In his ongoing focus on sustainability, Charles credited German expertise in organic farming as "greatly improving my own farms and soil."
Charles, who succeeded his mother Queen Elizabeth upon her death at 96 in September, had been due to travel first to France, but cancelled that part of the tour due to violent social unrest there. The fact that Charles had picked European powers France and Germany for his first state visit, even before his coronation in May, was an important "European gesture", said Steinmeier, who greeted Charles and his wife Queen Consort Camilla in Berlin.
"Today, exactly six years after Britain started its exit from the European Union, we are opening a new chapter in our relations," Steinmeier said.

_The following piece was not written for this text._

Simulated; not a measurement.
{"material": "Nb3Si2", "space_group": "P4/mbm (127)", "method": "Plane-wave PAW DFT in our DFT code, on a perfect, fully ordered crystal, which may really be disordered, or stable only at another pressure or temperature. The main method, r²SCAN, relaxed it at 0 K within its space group, and searched its primitive cell for a lower electronic or magnetic state. Its Fermi surface is in r²SCAN, PBEsol, LAK (the meta-GGA of Lebeda, Aschebrock and Kümmel), HSE06 and r²SCAN with spin–orbit coupling, all from that structure and any moments, with no further search. Spin–orbit coupling is left out unless it's named. The interpolated bands were cut into sheets at a row of energies, for a thermal mean at 295 K, and Chambers's formula was summed over the electrons' semiclassical orbits on them, without magnetic breakdown. Except in any section on phonons, the scattering isn't calculated. Every state is assumed to have either the same mean free path λ or the same relaxation time, whose size then cancels from the weak-field Hall coefficient. In r²SCAN with spin–orbit coupling the sheets are the program's coarser ones, since the run with the usual ones failed.", "definitions": "The Hall tensor R is that of E = (R B) × J, and is negative for electrons. Its mean is a third of its trace. The Hall density is 1/|eR|, from that mean, and counts the carriers only for a single round pocket. ρλ is the resistivity times an equal path, and its mean is that of the mean conductivity. The Hall mobility is the size of the mean R over the mean resistivity, so in an anisotropic metal it mixes directions. It's left out where the anisotropy is extreme, or puts it above the mobility for every choice of axes. The ballistic conductance is per area of the named plane. x lies along a, y in the plane of a and b, and z at right angles to both.", "tests": "Our tests, as shares of a Hall tensor's largest component (or of 0.5e-10 m³/C, if that is more), for assumed scattering: in the main method, finer meshes and sheets moved 4,153 metals' tensors at 0 K by a median 0.2%, nine in ten by 1% or less, and the worst by 56%. Coarser sheets, which stand in where the usual ones fail, moved about 60 mostly small cells' at 295 K by a median of under 1% (the larger ones' by under 2%), and by up to 13%, but for 145% in the most anisotropic. In PBEsol, VASP with BoltzTraP2 repeated 128 cells of up to 8 atoms within a median 3% for equal paths and 5% for equal times, though a tenth were over about 20% off, and the worst 74%. The finer settings moved the mean transverse magnetoresistance at 100 T nm by a median 0.3% of itself and up to 10%, and the coarser ones by up to 7%, where it's over 0.001%. HSE06's k-mesh is twice as coarse as the others', and neither it nor the phonons' meshes were tested.", "lab_check": "Our Hall coefficients missed their lab check, which was fixed beforehand for equal paths. In 15 nonmagnetic compounds at room temperature, two of them silicides and none an aluminide, the main method's differed from the measured ones by a median 61%, with one sign wrong, and 5 of 14 elements' signs were wrong too. For equal times the compounds' differed by 56%, with no sign wrong. With the phonons' own scattering they differed by 39%, with no sign wrong, in the 14 that gave a value. Most of the measurements are of films or were read off figures, and three doubtful ones were left out. Other studies of three of our worst misses, which we looked for only afterwards, differ from those used by up to tenfold and lie nearer to ours, so these figures may overstate our errors up to twofold.", "series": ["The Nb–Si system: Hall coefficients", "Crystals in P4/mbm with 2+4 Nb and 4 X in the primitive cell: Hall coefficients"], "doubts": ["Some of these results are doubtful; see the notes after them."], "with_the_phonons'_scattering": "Its phonons weren't calculated, so its stability is unchecked too.", "Hall_coefficient_at_295_K_for_assumed_scattering_1e-10_m3_C": {"r²SCAN": {"equal_mean_free_paths": {"field along a": -1.59, "field along c": -3.78, "mean": -2.32}, "equal_relaxation_times": {"field along a": -4.23, "field along c": -5.63, "mean": -4.69}}, "PBEsol": {"equal_mean_free_paths": {"field along a": -1.6, "field along c": -3.18, "mean": -2.12}, "equal_relaxation_times": {"field along a": -4.13, "field along c": -5.22, "mean": -4.49}}, "LAK": {"equal_mean_free_paths": {"field along a": -1.52, "field along c": -4.06, "mean": -2.36}, "equal_relaxation_times": {"field along a": -4.34, "field along c": -5.64, "mean": -4.78}}, "HSE06": {"equal_mean_free_paths": {"field along a": -1.21, "field along c": -4.18, "mean": -2.2}, "equal_relaxation_times": {"field along a": -4.3, "field along c": -5.6, "mean": -4.74}}, "r²SCAN with spin–orbit coupling": {"equal_mean_free_paths": {"field along a": -2.31, "field along c": -4.09, "mean": -2.91}, "equal_relaxation_times": {"field along a": -5.15, "field along c": -6.14, "mean": -5.48}}}, "its_mean_for_equal_paths": {"sign": "All 5 methods with a value have it negative, though they share that assumption.", "range_across_methods_1e-10_m3_C": 0.79, "as_percent_of_their_mean_size": 33.0}, "from_that_mean": {"r²SCAN": {"sign": "as of electrons", "Hall_density_1e22_per_cm3": 2.69, "Hall_density_per_atom": 0.427, "Hall_mobility_for_each_nm_of_path_cm2_V_s": 1.81}, "PBEsol": {"sign": "as of electrons", "Hall_density_1e22_per_cm3": 2.94, "Hall_density_per_atom": 0.467, "Hall_mobility_for_each_nm_of_path_cm2_V_s": 1.72}, "LAK": {"sign": "as of electrons", "Hall_density_1e22_per_cm3": 2.64, "Hall_density_per_atom": 0.419, "Hall_mobility_for_each_nm_of_path_cm2_V_s": 1.8}, "HSE06": {"sign": "as of electrons", "Hall_density_1e22_per_cm3": 2.84, "Hall_density_per_atom": 0.45, "Hall_mobility_for_each_nm_of_path_cm2_V_s": 1.62}, "r²SCAN with spin–orbit coupling": {"sign": "as of electrons", "Hall_density_1e22_per_cm3": 2.15, "Hall_density_per_atom": 0.341, "Hall_mobility_for_each_nm_of_path_cm2_V_s": 2.15}}, "by_band_in_r²SCAN_for_equal_paths": {"about": "The bands near the Fermi level, upwards in energy, but for those with next to no part. Two that a screw axis sticks together on a face of the zone count as one.", "bands": [{"percent_of_the_conductivity": 0.0, "part_of_the_mean_Hall_coefficient_1e-10_m3_C": 0.009}, {"percent_of_the_conductivity": 86.8, "part_of_the_mean_Hall_coefficient_1e-10_m3_C": -0.276}, {"percent_of_the_conductivity": 13.2, "part_of_the_mean_Hall_coefficient_1e-10_m3_C": -2.05}]}, "magnetoresistance": {"about": "The rise of the resistivity in a field, in % and to no finer than 0.001, for equal paths. It depends only on the field times the path. A mean is over fields and currents along x, y and z. These values have no lab check.", "transverse_mean": {"r²SCAN": {"100 T nm": 2.1, "1000 T nm": 38.0}, "PBEsol": {"100 T nm": 2.2, "1000 T nm": 40.0}, "LAK": {"100 T nm": 1.9, "1000 T nm": 37.0}, "HSE06": {"100 T nm": 1.8, "1000 T nm": 36.0}, "r²SCAN with spin–orbit coupling": {"100 T nm": 2.5, "1000 T nm": 49.0}}, "longitudinal_mean": {"r²SCAN": {"100 T nm": 0.91, "1000 T nm": 13.0}, "PBEsol": {"100 T nm": 1.0, "1000 T nm": 15.0}, "LAK": {"100 T nm": 0.83, "1000 T nm": 12.0}, "HSE06": {"100 T nm": 0.73, "1000 T nm": 11.0}, "r²SCAN with spin–orbit coupling": {"100 T nm": 0.7, "1000 T nm": 9.2}}, "in_r²SCAN_at_100_T_nm": {"field along x": {"current along x": 0.87, "current along y": 2.0, "current along z": 2.0}, "field along y": {"current along x": 2.0, "current along y": 0.87, "current along z": 2.0}, "field along z": {"current along x": 2.2, "current along y": 2.2, "current along z": 1.0}}}, "Fermi_surface": {"r²SCAN": {"rho_lambda_1e-16_ohm_m2": {"along a": 11.1, "along c": 18.8, "mean": 12.8}, "mean_speed_1e5_m_s": 4.35, "ballistic_conductance_1e15_S_m2": {"(001)": 0.446, "(100)": 0.646, "(110)": 0.62, "(101)": 0.505, "(111)": 0.533}}, "PBEsol": {"rho_lambda_1e-16_ohm_m2": {"along a": 10.6, "along c": 18.7, "mean": 12.3}, "mean_speed_1e5_m_s": 4.02, "ballistic_conductance_1e15_S_m2": {"(001)": 0.46, "(100)": 0.674, "(110)": 0.652, "(101)": 0.518, "(111)": 0.55}}, "LAK": {"rho_lambda_1e-16_ohm_m2": {"along a": 11.3, "along c": 19.2, "mean": 13.1}, "mean_speed_1e5_m_s": 4.49, "ballistic_conductance_1e15_S_m2": {"(001)": 0.433, "(100)": 0.632, "(110)": 0.603, "(101)": 0.494, "(111)": 0.521}}, "HSE06": {"rho_lambda_1e-16_ohm_m2": {"along a": 11.6, "along c": 20.4, "mean": 13.5}, "mean_speed_1e5_m_s": 5.17, "ballistic_conductance_1e15_S_m2": {"(001)": 0.412, "(100)": 0.617, "(110)": 0.586, "(101)": 0.476, "(111)": 0.502}}, "r²SCAN with spin–orbit coupling": {"rho_lambda_1e-16_ohm_m2": {"along a": 11.7, "along c": 19.4, "mean": 13.5}, "mean_speed_1e5_m_s": 4.31, "ballistic_conductance_1e15_S_m2": {"(001)": 0.426, "(100)": 0.61, "(110)": 0.587, "(101)": 0.483, "(111)": 0.509}}}, "at_0_K": {"Hall_coefficient_1e-10_m3_C": {"r²SCAN": {"equal_mean_free_paths": {"field along a": -0.082, "field along c": -3.74, "mean": -1.3}, "equal_relaxation_times": {"field along a": -3.41, "field along c": -6.01, "mean": -4.28}}}, "largest_change_of_a_component_with_finer_meshes_and_sheets_in_r²SCAN": {"equal_mean_free_paths": {"1e-10_m3_C": 0.005, "percent_of_the_largest_component": 0.1}, "equal_relaxation_times": {"1e-10_m3_C": 0.011, "percent_of_the_largest_component": 0.2}}}, "copper_calculated_likewise": {"Hall_coefficient_at_295_K_1e-10_m3_C": {"with_the_phonons'_scattering": {"r²SCAN": -0.399, "PBEsol": -0.389, "RPBE": -0.477}, "equal_mean_free_paths": {"r²SCAN": -0.357, "PBEsol": -0.358, "LAK": -0.35, "HSE06": -0.375}, "equal_relaxation_times": {"r²SCAN": -0.452, "PBEsol": -0.453, "LAK": -0.444, "HSE06": -0.472}}, "transverse_magnetoresistance_at_100_T_nm_percent": {"r²SCAN": 0.027, "PBEsol": 0.027, "LAK": 0.027, "HSE06": 0.028}}, "structure_in_r²SCAN": {"conventional_cell": {"lengths_A": [6.7297, 6.7297, 3.5053], "angles_deg": [90.0, 90.0, 90.0]}, "primitive_vectors_A": [[6.7297, 0.0, 0.0], [0.0, 6.7297, 0.0], [0.0, 0.0, 3.5053]], "fractional_sites": [["Nb", 0.0, 0.0, 0.0], ["Nb", 0.5, 0.5, 0.0], ["Nb", 0.1717, 0.6717, 0.5], ["Nb", 0.8283, 0.3283, 0.5], ["Nb", 0.3283, 0.1717, 0.5], ["Nb", 0.6717, 0.8283, 0.5], ["Si", 0.3728, 0.8728, 0.0], ["Si", 0.6272, 0.1272, 0.0], ["Si", 0.1272, 0.3728, 0.0], ["Si", 0.8728, 0.6272, 0.0]]}, "notes_on_the_results": {"doubts": ["In HSE06 the program warned of a possible lower state, with a gap or unpaired spins, though true metals can get that warning too. None was searched for."]}, "run_times": ["r²SCAN relaxation of the crystal, with a search for lower electronic states, in our DFT code (10 atoms): 81 s on 32 vCPUs (Intel Xeon).", "r²SCAN Fermi sheets at 295 K, with their orbits in a magnetic field, in our DFT code (10 atoms): 164 s on 16 vCPUs (AMD EPYC 9R45).", "r²SCAN Fermi sheets at 0 K, with their orbits in a magnetic field, in our DFT code, 2 runs (10 atoms): 43 to 65 s each on 16 vCPUs (Intel Xeon).", "PBEsol Fermi sheets at 295 K, with their orbits in a magnetic field, in our DFT code (10 atoms): 248 s on 16 vCPUs (Intel Xeon).", "LAK Fermi sheets at 295 K, with their orbits in a magnetic field, in our DFT code (10 atoms): 149 s on 16 vCPUs (Intel Xeon).", "HSE06 Fermi sheets at 295 K, with their orbits in a magnetic field, in our DFT code (10 atoms): 140 s on 16 vCPUs (Intel Xeon).", "r²SCAN with spin–orbit coupling Fermi sheets at 295 K, with their orbits in a magnetic field, in our DFT code, 2 runs (10 atoms): 32 to 148 s each on 16 vCPUs (AMD EPYC 9R45, Intel Xeon)."]}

Over a three-day visit to Berlin, Brandenburg in the east and the northern port city of Hamburg, Charles will attend engagements reflecting issues facing both countries, such as environmental sustainability and the Ukraine crisis, and will also commemorate the past, according to Buckingham Palace.
As a mark of respect, fighter jets escorted Charles' plane into Berlin, where he became the first visiting head of state to be given a ceremonial welcome at the capital's most famous landmark, the Brandenburg Gate, a symbol of Germany's division during the Cold War and subsequent reunification. Charles greeted hundreds of well-wishers lining the historic square and waving German and British flags, after listening to a rendition of the national anthem and watching as soldiers hoisted up the British flag on a mast.
Underscoring Charles' interest in environmental causes, one of his first engagements in Berlin was a forum on sustainability, addressing matters from hydrogen and renewables to industrial decarbonisation, according to Buckingham Palace. There, he met German Foreign Minister Annalena Baerbock from the Greens party, junior partner in the country's three-way coalition, as well as business leaders, academics and civil society representatives.